Orem voters appear to have elected two new council members, and it is still too close to call on two incumbents vying for the third open seat on the Orem City Council.

If money and signs are any indication that those are the things that win elections, Terry D. Peterson, the frontrunner, would be the proof. He garnered the most votes in the unofficial vote tallies Tuesday.

Peterson spent the most on his campaign — $12,295.50 according to the Oct. 29 campaign finance report. He wants to re-establish Orem as “Family City U.S.A.”. To do that he would have more resident involvement, keep fees and taxes low, revamp the city’s master plan, and lower fees for youth sports and activities.

The next closest in spending was Jeffrey Lambson at $7,384.46, followed by Spencer Rands, $5,321.92; Nichelle Jensen at $5,153. Incumbents Debby Lauret and Sam Lentz spent $2,786.70 and $3,714.76 respectively.

On Tuesday, Lauret and Lentz were within about 100 votes of each other for the final spot on the council, with Lauret ahead of Lentz.
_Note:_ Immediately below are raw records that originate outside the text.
Relaxed structures from a DFT study of interstitial O in amorphous InGaZnO4

They can include metastable forms and reference structures, such as a clean host or a free molecule. Learned potentials proposed many of the starting structures, and made any amorphous part.

A periodic cell (Ga24In24O97Zn24), relaxed in r2SCAN:
169
Lattice="12.9342 0 0 0 12.9342 0 0 0 12.9342" pbc="T T T"
O 1.112 1.419 0.033
O 0.451 11.3 0.116
O 12.068 3.266 0.218
O 2.013 4.406 0.222
O 11.597 8.586 0.245
In 7.761 8.743 0.279
In 10.183 11.813 0.333
O 5.331 11.258 0.366
In 10.222 4.106 0.627
O 8.237 5.253 0.816
Zn 3.844 3.795 0.878
O 0.976 6.948 0.899
O 8.836 2.559 0.965
O 10.904 6.075 0.953
Zn 7.111 3.635 1.118
O 2.662 9.572 1.122
Zn 7.049 11.457 1.268
O 10.987 0.352 1.494
Zn 2.207 1.351 1.601
Zn 12.184 1.907 1.583
O 4.594 7.512 1.554
Ga 1.575 11.001 1.563
In 4.645 9.798 1.692
O 2.767 12.418 1.761
O 9.083 8.117 1.9
Ga 10.806 8.86 1.884
Zn 12.491 6.308 2.032
In 2.5 7.633 1.994
O 6.692 9.544 1.988
Ga 8.805 6.31 2.201
O 7.947 12.783 2.172
O 10.468 10.628 2.281
O 5.656 3.98 2.365
O 3.094 2.831 2.545
In 9.407 1.351 2.702
O 10.8 3.006 2.701
O 0.478 0.972 2.779
Zn 11.969 12.275 2.928
In 5.238 5.949 2.974
O 0.44 10.91 3.003
O 5.25 0.549 3.061
O 11.877 7.956 3.14
Zn 4.947 2.462 3.33
O 3.084 5.936 3.252
O 7.206 6.582 3.282
Ga 3.742 12.468 3.312
O 0.099 5.044 3.362
In 1.935 4.173 3.642
Zn 7.363 8.629 3.559
O 4.184 10.692 3.597
O 9.689 5.753 3.732
Ga 6.924 0.004 3.777
O 2.302 8.613 3.791
O 7.808 1.587 4.152
O 10.426 12.901 4.161
In 11.353 4.188 4.299
In 0.351 9.304 4.345
In 9.66 10.894 4.388
O 7.495 11.246 4.434
Ga 0.997 1.037 4.514
O 2.801 0.406 4.676
O 8.957 8.821 4.742
In 10.611 7.486 4.846
Zn 7.925 5.561 4.907
O 1.005 2.808 4.971
Zn 2.4 6.786 5.049
Ga 3.338 9.73 5.012
O 5.298 6.019 5.196
O 6.148 8.847 5.171
O 11.429 9.704 5.188
O 5.068 2.808 5.311
O 12.867 0.067 5.642
O 2.722 4.811 5.732
O 6.007 12.908 5.723
O 11.236 5.681 5.798
O 0.754 7.665 5.771
Ga 6.261 10.841 5.793
O 11.02 2.797 5.881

Final canvass results will be presented at the council’s Nov. 19 meeting.

When voters read the platforms of the candidates running for Orem council, they can quickly notice a standout issue among almost all of them – caring for the public safety officers and first responders of the city.

This single issue seems to have be a driving force in the fall campaign season. Police and fire officers are leaving at a steady pace from Orem, claiming wages and benefits are stagnant and they can no longer afford to live within the city they protect.

Other issues candidates addressed include the ever present growth issues, transportation, affordable housing and community unity.

UTOPIA, which has been a pet project of Lentz, was not in the top concerns of most of the other candidates. They are more concerned about fiscal responsibility and sustainability.

Jensen said her top concerns were the city’s sustainability and environmental issue. She wants to provide other transportation options and is concerned about the lack of affordable housing and wants to assess high-density housing in the city. She appeared to be the only candidate that had environmental and climate issue in her top tier of issues.

The new council members will join Tom McDonald, David Spencer and Brent Sumner on the Council and Mayor Richard Brunst a voting member on the council.

New candidates will be sworn in the first week of January.